PRESS RELEASE – Hillfort campaigners ready to do battle at SAMDev hearing

Two years of bitter opposition to Shropshire Council proposals for housing by Old Oswestry hillfort come to a head tomorrow (December 16) at public inquiry.

Campaigners will travel to Shirehall, Shrewsbury, to make the case for removal of the controversial site for 117 houses (OSW004) from Shropshire’s SAMDev plan.

Setting out the County’s development vision to 2026, the plan is currently undergoing examination for ‘soundness’ by the government’s appointed Inspector, Claire Sherratt.

The debate over OSW004 will focus heavily on whether its inclusion, which has attracted substantial opposition from around the globe, is based on proportionate evidence.

Campaign group, HOOOH (Hands Off Old Oswestry Hillfort), maintains that Shropshire planners’ consideration of evidence has been highly selective and significantly weighted in favour of the developer’s from an early phase.

The site promoter’s Heritage Impact Assessment (HIA) has been criticised by RESCUE (British Archaeological Trust) and HOOOH for being partially flawed. This prompted Oswestry Town Council to ask for a full and independent review of the site’s archaeological appraisal. With the publication of an industry standard report by HOOOH demonstrating that visual and landscape impacts of development would be major, the town council subsequently withdrew its support for OSW004.
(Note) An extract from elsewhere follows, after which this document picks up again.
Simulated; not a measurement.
{"formula": "CsRb(N3)2", "space_group": "I422", "property": "refractive index and optical absorption", "method": {"name": "r²SCAN by independent particles, moved to HSE06's gap, without excitons, local fields, phonons or spin–orbit coupling", "program": "dft", "known_error": "In our tests on 54 crystals with direct gaps over 1.2 eV, it missed the refractive index measured below the gap by 3% on average, while Abbe numbers were about a quarter too high, and absorption near the edge was often only half the measured."}, "notes": ["Local fields, which are strong in a molecule or a molecular ion, would lower the index most along its bonds, and can halve the birefringence.", "Coordinates of k are in the reciprocal axes of the conventional cell.", "The remaining notes are on the crystal's structure and ground state.", "r²SCAN makes azides too stable beside N₂. So an azide can seem stable though the real one would release energy by giving off N₂.", "The gap in r²SCAN is typically 20 to 30% too narrow, by our tests."], "values": {"refractive_index_at_long_wavelengths": 1.72, "electronic_permittivity": 2.95, "refractive_index_at_589_nm": 1.75, "refractive_index_at_589_nm_by_polarisation": {"across c": 1.87, "along c": 1.49}, "birefringence_at_long_wavelengths": 0.342, "birefringence_at_589_nm": 0.378, "abbe_number": 28, "onset_of_direct_absorption_at_1_per_μm_eV": 5.73, "onset_above_band_gap_eV": 0.22, "onset_of_direct_absorption_at_10_per_μm_eV": 5.83, "direct_absorption_at_589_nm_per_μm": 0, "efficiency_of_an_ideal_solar_cell_0.5_μm_thick_by_direct_absorption_percent": 0.0}, "structure": {"cell": {"a": 6.459, "c": 7.816}, "sites": [["Cs", "2a", 0, 0, 0], ["Rb", "2b", 0, 0, 0.5], ["N", "4d", 0, 0.5, 0.25], ["N", "8j", 0.3711, 0.8711, 0.25]], "relaxed_in": "r²SCAN", "starting_structure": "a calculated one from the Open Quantum Materials Database"}, "ground_state": {"method": "r²SCAN", "program": "dft", "energy_above_hull_meV_per_atom": 7, "magnetic_order": "none"}, "notes_on_the_results": {"notes": ["Every transition is moved up by 0.81 eV, which makes the least direct gap 5.51 eV, as in HSE06. That is also its band gap.", "The transition across r²SCAN's least direct gap, at the zone-boundary point k = (0, 0, 1), is forbidden or nearly so: its Kane energy 2|p|²/m is under 0.01 eV. The first transition at that point whose mean Kane energy is 1 eV or more lies 0.26 eV higher.", "Some polarisation reaches 1 per μm at 5.72 eV, and at 6.00 eV all of them do, a spread of 0.28 eV. By axis, it is first reached at 5.72 eV across c and 6.00 eV along c.", "Up to 13 eV, the mean ε₂, smoothed by 0.1 eV, has peaks of 9.9 at 6.8 eV, 0.81 at 8.4 eV and 1.1 at 10.5 eV.", "The onsets share the error of HSE06's gap. In our tests on crystals other than halides to which it gave 4 to 6 eV, HSE06 missed 14 measured band gaps by 0.4 eV on average, nearly always too narrow, and 28 edges of absorption by as much, either way."]}, "run_times": {"this_property": ["HSE06 single point with band energies (8 atoms, 3×3×3 k-mesh, bands at 6 k-points): 9 s on 16 vCPUs (Intel Xeon).", "r²SCAN single point with independent-particle optics (8 atoms, 5×5×5 k-mesh, 56 bands, k·p interpolation between the k-points): 24 s on 4 vCPUs (Intel Xeon).", "r²SCAN single point with independent-particle optics (8 atoms, 5×5×5 k-mesh, 1 k-point for the optics, 19 empty bands): 9 s on 4 vCPUs (Intel Xeon).", "Together these used 4.6 vCPU-minutes."]}}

Despite this, Shropshire Council retained the site promoter’s HIA within its publicised evidence base right through to plan ratification. The site promoter has since revised and updated its heritage impact reports in apparent response to campaigners’ criticisms.

HOOOH has also revealed that the development is strongly opposed by senior academics in British Archaeology, who have written an open letter to the Secretary of State for Communities and Local Government and the Secretary of State for Culture, Media and Sport. Signatories include Professor Lord Renfrew of Kaimsthorn (Emeritus Disney Professor of Archaeology, University of Cambridge), Professor Sir Barrington Windsor Cunliffe CBE (Emeritus Professor of European Archaeology, University of Oxford) and Dr Geoffrey Wainwright MBE (Hon. Vice President, Society of Antiquaries).

In addition, campaigners understand that the All Party Parliamentary Archaeology Group is soon to discuss how it is that, despite National Planning Policy Framework (NPPF) guidelines, a housing development has been proposed so close to a monument as important as Old Oswestry.

Dr Rachel Pope, Senior Lecturer in European Prehistory at University of Liverpool, will be representing the concerns of the academic community at the hearing tomorrow. She said: “I cannot understand why this area remains in Shropshire’s SAMDev plan when it is very clear to me that the setting of a monument like Old Oswestry is to be protected.”

Archaeologist and HOOOH campaign adviser, Dr George Nash of Bristol University, said: “Government strategy over the past two years has been to weight national policy in favour of development under its watered-down and ambiguous NPPF.

“The HOOOH team and their archaeological advisers are not seeking for every potential development site in Shropshire to be challenged, nor are we NIMBYs. We merely care about our heritage and respect fair implementation of the rules by English Heritage and the Local Planning Authority. But their back-pedalling and double standards over this internationally important late prehistoric site has impregnated an already sceptic public with great mistrust.”

He adds: “A David and Goliath battle is in prospect between those seeking a fair, just and transparent decision on the future of a small corner of English heritage and those who wish to destroy it.

“The outcome for Old Oswestry hillfort will have major repercussions on how we perceive our ancient landscape and how weighted against heritage our national planning policy really is.  If the decision is in favour of development, then we are yet another step closer to planning oblivion.”